The book proves that Toomey is right: Things are rotten. No amount of linguistic fun, modernist maneuvering, or Manichaean machinations can change the fact that this is the worst of all possible worlds. Chunks of smart conversation cannot hide that fact; they become stupefying and evasive in the end. The nature of free will, however, and its legacy of unquestionable evil in the twentieth century pervade Burgess’s fat book and linger to undermine any “safe” position the reader may hope to find.
A Clockwork Orange
Burgess’s Manichaean nightmare in A Clockwork Orange occupies the center of his most accomplished book. The language of Nadsat, in its harsh, Russian-accented diction, the ongoing battle between the state and Alex the droog, the vision of an urban landscape wracked with violence and decay, the mysterious interpenetration of Beethoven and lust, and the unresolved issues of good and evil reflect and parallel one another so completely that the novel emerges as Burgess’s masterpiece.
The issue raised is an increasingly timely one: Can the state program the individual to be good? Can it eradicate the individual’s right to freedom of choice, especially if, in choosing, the individual chooses to commit violent and evil acts? Burgess replies in the negative. No matter how awful Alex’s actions become, he should be allowed to choose them.
Because the novel is written from Alex’s point of view, the reader sympathizes with him, despite his acts of rape and mayhem. Alex loves Beethoven; he “shines artistic”; he is brighter than his ghoulish friends; he is rejected by his parents. He is in all ways superior to the foul futuristic landscape that surrounds him. When the state brainwashes him, the reader experiences his pain in a personal, forthright manner. The violence in the rest of the book falls on outsiders and remains distanced by the very language Alex uses to describe his actions.
Burgess’s slang creates a strange and distant world. The reader approaches the novel as an outsider to that world and must try diligently to decode it to understand it. Never has Burgess used language so effectively to create the very atmosphere of his fiction. The Russian-influenced slang of the novel is a tour de force of the highest order and yet functions perfectly as a reflection of Alex’s state of mind and of the society of which he is a rebellious member.

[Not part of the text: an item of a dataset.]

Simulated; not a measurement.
{"formula": "CoSbTe", "space_group": "P2/m", "property": "Mössbauer parameters", "of": {"nucleus": "121Sb"}, "method": {"name": "r²SCAN", "program": "dft", "known_error": "In our tests its isomer shifts missed 16 measured ones by 0.5 mm/s on average, and its quadrupole couplings missed 83 measured ones of various elements, three of them Sb's, by 10% in the median."}, "notes": ["The parameters are for atoms at rest. Velocities are for the γ ray of 37.13 keV. The coupling is eQVzz, for the ground level's tabulated quadrupole moment Q of −543 mb (Stone, IAEA, INDC(NDS)-0833, 2021).", "The hyperfine field rests on the calculated magnetic order, leaves out its orbital and dipolar parts, and isn't given as a value. At Sb in Pd₂MnSb it was 15% too large (Phys. Rev. C 13, OSTI 7362589).", "The isomer shift is against InSb, from the density at the nucleus by a straight line that is fitted to the measured shifts of 16 sites. In our tests that line put InSb itself at +0.47 mm/s, and not at zero. How well it ranks similar crystals hasn't been tested.", "Spin–orbit coupling is left out, which can move the gradients at and beside Sb and Te. In our tests it moved some heavy elements' by next to nothing, and Bi's in Bi₂Se₃ by over half.", "The gradients are those of the magnetic state, whose order, uneven filling of the orbitals or slight distortion can give a site a gradient or an asymmetry that the structure's symmetry forbids.", "Where the asymmetry is near 1, the signs and Vzz's axis say little.", "The remaining notes are on the crystal's structure and ground state.", "r²SCAN can give a metal moments that are too large, or that the real one lacks, and can choose the wrong order."], "values": {"sites": {"Sb": {"isomer_shift_mm_per_s": -0.4, "quadrupole_coupling_mm_per_s": 3.7, "Vzz_1e21_V_per_m2": 8.44, "asymmetry": 0.98, "contact_hyperfine_field_T": null}}}, "structure": {"cell": {"a": 5.298, "b": 3.809, "c": 6.235, "beta": 90.94}, "sites": [["Co", "1a", 0, 0, 0], ["Co", "1h", 0.5, 0.5, 0.5], ["Sb", "2m", 0.2175, 0, 0.6359], ["Te", "2n", 0.2785, 0.5, 0.143]], "relaxed_in": "r²SCAN", "starting_structure": "a calculated one from the Materials Project"}, "ground_state": {"method": "r²SCAN", "program": "dft", "energy_above_hull_meV_per_atom": 42, "magnetic_order": "ferromagnetic"}, "notes_on_the_results": {"notes": ["At Sb the asymmetry is so near 1 that the quadrupole coupling and Vzz have no sign.", "At Sb the calculation gives a contact hyperfine field of zero.", "By Löwdin's projections, Sb's valence shell holds 1.73 s and 3.39 p electrons, of which the p orbital along the axis of Vzz holds 1.19 electrons, and the two across it 1.10 each on average. These counts move charge from anions to cations, so they compare only between sites with like neighbours, and to about 0.03 electron. In our tests an imbalance of under 0.2 electron followed the gradient poorly. In a few test crystals an s electron was worth about −19 mm/s of shift, and a p electron +1.", "The remaining notes are on the crystal's structure and ground state.", "The crystal lies 42 meV per atom above another structure of this formula, one built by analogy with a form of FeSbTe, in space group P2_1/c."]}, "run_times": {"this_property": ["r²SCAN single point with electric field gradients, 2 runs (6 atoms, spin-polarised): 70 s (1,440 k-points) and 2.3 min (2,970 k-points) on 16 vCPUs (AMD EPYC).", "r²SCAN single point (6 atoms, 672 k-points, spin-polarised): 47 s on 16 vCPUs (AMD EPYC).", "Together these used 69 vCPU-minutes."]}}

"Ge", "Ge", "Ge", "Ge", "Ge", "Ge", "Ge", "Ge", "Ge", "Ge", "Ge", "Ge", "Ge", "Ge", "Ge", "Ge", "Ge", "Ge", "Ge", "Ge", "Ge", "Ge", "Ge", "Ge", "Ge", "Ge", "Ge", "Ge", "Ge", "Ge", "Ge", "Ge", "Ge", "Ge", "Ge", "Ge", "Ge", "Ge", "Ge", "Ge", "Ge", "Ge", "Ge", "Ge", "Ge", "Ge", "Ge", "Ge", "Ge", "Ge", "Ge", "Ge", "Ge", "Ge", "Ge", "Ge", "Ge", "Ge", "Ge", "Ge", "Pd", "Ge", "Ge", "Pd", "Pd", "Pd", "Pd", "Pd", "Pd", "Sb", "Sb", "Sb", "Sb", "Sb", "Sb", "Pd", "Pd", "Pd", "Pd", "Pd", "Pd", "Sb", "Sb", "Sb", "Sb", "Sb", "Sb", "Pd", "Pd", "Pd", "Pd", "Pd", "Pd", "Sb", "Sb", "Sb", "Sb", "Sb", "Sb", "Pd", "Pd", "Pd", "Pd", "Pd", "Pd"], "cartesian_positions_angstrom": [[-0.392, 7.282, -16.244], [-5.622, 5.457, -16.246], [0.993, 3.534, -16.159], [2.988, 6.38, -15.155], [-3.508, 8.356, -15.086], [-2.497, 4.41, -15.09], [0.923, 7.637, -13.952], [-6.974, 5.148, -13.971], [-4.381, 6.112, -13.853], [-1.661, 6.652, -13.86], [-0.361, 3.242, -13.754], [2.365, 3.844, -13.763], [-6.421, 7.375, -12.69], [0.402, 5.39, -12.691], [-1.012, 0.709, -12.477], [-1.922, 8.37, -12.103], [-4.105, 4.385, -12.107], [-1.959, 3.071, -11.889], [-4.058, 9.704, -11.9], [-6.046, 7.091, -10.165], [0.027, 5.67, -10.165], [-1.987, 7.065, -10.006], [-4.031, 5.694, -10.01], [-4.015, 11.319, -9.961], [2.006, 7.123, -9.956], [1.979, 2.802, -8.084], [0.032, 4.291, -8.081], [-2.003, 8.505, -8.021], [-4.015, 4.262, -8.02], [-1.978, 2.89, -7.98], [-4.039, 9.879, -7.981], [-2.007, 7.095, -6.02], [-6.02, 7.095, -6.02], [2.007, 7.095, -6.02], [-4.013, 5.676, -6.02], [-8.027, 5.676, -6.02], [0.0, 5.676, -6.02], [-4.013, 4.257, -4.013], [-4.013, 9.932, -4.013], [0.0, 4.257, -4.013], [-2.007, 8.514, -4.013], [-6.02, 8.514, -4.013], [-2.007, 2.838, -4.013], [-2.007, 7.095, -2.007], [-6.02, 7.095, -2.007], [2.007, 7.095, -2.007], [-4.013, 5.676, -2.007], [-8.027, 5.676, -2.007], [0.0, 5.676, -2.007], [-4.013, 4.257, 0.0], [-4.013, 9.932, 0.0], [0.0, 4.257, 0.0], [-2.007, 8.514, 0.0], [-6.02, 8.514, 0.0], [-2.007, 2.838, 0.0], [-2.007, 7.095, 2.007], [-6.02, 7.095, 2.007], [2.007, 7.095, 2.007], [-4.013, 5.676, 2.007], [-8.027, 5.676, 2.007], [0.0, 5.676, 2.007], [-4.013, 4.257, 4.013], [-4.013, 9.932, 4.013], [0.0, 4.257, 4.013], [-2.007, 8.514, 4.013], [-6.02, 8.514, 4.013], [-2.007, 2.838, 4.013], [-2.007, 7.095, 6.02], [-6.02, 7.095, 6.02], [2.007, 7.095, 6.02], [-4.013, 5.676, 6.02], [-8.027, 5.676, 6.02], [0.0, 5.676, 6.02], [-4.044, 9.879, 7.986], [-1.982, 2.886, 7.987], [-4.018, 4.263, 8.023], [-2.006, 8.504, 8.026], [0.028, 4.29, 8.087], [1.974, 2.798, 8.088], [2.01, 7.122, 9.971], [-4.015, 11.313, 9.973], [-4.031, 5.694, 10.015], [-1.989, 7.07, 10.019], [0.027, 5.672, 10.175], [-6.046, 7.089, 10.176], [-4.066, 9.681, 11.91], [-1.973, 3.04, 11.926], [-4.098, 4.39, 12.114], [-1.915, 8.37, 12.125], [3.025, 6.364, 12.503], [0.397, 5.378, 12.706], [-6.423, 7.361, 12.708], [-0.361, 3.234, 13.78], [2.368, 3.831, 13.786], [-1.64, 6.643, 13.877], [-4.361, 6.093, 13.886], [-6.943, 5.104, 13.983], [0.96, 7.595, 14.004], [-3.529, 8.331, 15.13], [-2.507, 4.393, 15.122], [3.032, 6.357, 15.19], [1.012, 3.526, 16.192], [-5.626, 5.455, 16.279], [-0.398, 7.276, 16.28], [-1.026, 4.891, 17.461], [-2.33, 8.735, 17.56], [0.358, 1.179, 17.521], [-3.7, 3.993, 17.563], [-4.997, 7.832, 17.487], [1.654, 5.879, 17.504], [-1.688, 2.556, 18.755], [-3.014, 6.36, 18.744], [-4.333, 10.177, 18.745], [0.31, 5.411, 19.842], [-1.001, 9.195, 19.9], [-6.35, 7.316, 19.864], [-1.677, 6.825, 21.094], [-3.016, 10.628, 21.119], [-0.339, 3.051, 21.108], [-4.353, 5.888, 21.107], [2.327, 4.024, 21.081], [1.007, 7.753, 21.13], [-2.356, 4.462, 22.346], [-3.69, 8.258, 22.308], [3.024, 6.366, 22.367], [-0.358, 7.279, 23.464], [-5.692, 5.419, 23.466], [1.009, 3.547, 23.456], [-2.362, 8.72, 24.644], [0.347, 1.214, 24.746], [-1.037, 4.925, 24.684], [-5.005, 7.786, 24.639], [1.682, 5.898, 24.701], [-3.71, 3.948, 24.722]]}}], "notes_on_the_results": {"notes": ["at hole barriers under 0.02 eV the Fermi level is inside r²SCAN's own valence band, whose holes may hold the barrier up", "the search could add or remove atoms at the chemical potentials given, as if from a reservoir, and the interface energy includes what that gained; had the two crystals been their only source, with pure elements left over, the same cells would give 0.77 J/m², or less if those elements reacted in turn"]}, "run_times": ["structure search with the learned potential PET-MAD, 2 runs (84 to 134 atoms): 406 to 414 s each on 16 vCPUs (AMD EPYC, Intel Xeon).", "r²SCAN relaxation in our DFT code, 2 runs (84 to 134 atoms): 109 to 366 s each on 16 vCPUs (Intel Xeon).", "r²SCAN single point in our DFT code (84 atoms): 726 s on 16 vCPUs (Intel Xeon).", "r²SCAN single point in our DFT code (134 atoms): 207 s on 60 vCPUs (AMD EPYC)."]}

The world of A Clockwork Orange recognizes only power and political force. All talk of free will dissolves before such a harrowing place of behaviorist psychologists and social controllers. In such a world, individual freedom remains a myth, not a reality—a matter of faith, not an ultimate truth. Everyone is in some sense a clockwork orange, a victim of his or her society, compelled to act in a social order that celebrates only power, manipulation, and control.
Even the cyclical form of A Clockwork Orange reveals a world trapped within its own inevitable patterns. At first, Alex victimizes those around him. He in turn is victimized by the state. In the third and final part of the novel, he returns to victimize other people once again: “I was cured all right.” Victimization remains the only reality here. There are no loopholes, no escape hatches from the vicious pattern. The frightening cityscape at night, the harsh language, the paradoxical personality of Alex, the collaborationist or revolutionary tactics of Alex’s “friends,” and the very shape of the novel reinforce this recognition of utter entrapment and human decay. “Oh, my brothers,” Alex addresses his readers, as Eliot in The Waste Land (1922) quotes Charles Baudelaire: “Hypocrite lecteur, mon semblable, mon frère.”
Despite Burgess’s pessimistic vision of contemporary life and the creative soul’s place in it, the best of his novels still reveal a commitment to literature as a serious ceremony, as a game that the reader and the writer must continue to play, if only to transcend momentarily the horrors of Western civilization in the twentieth century.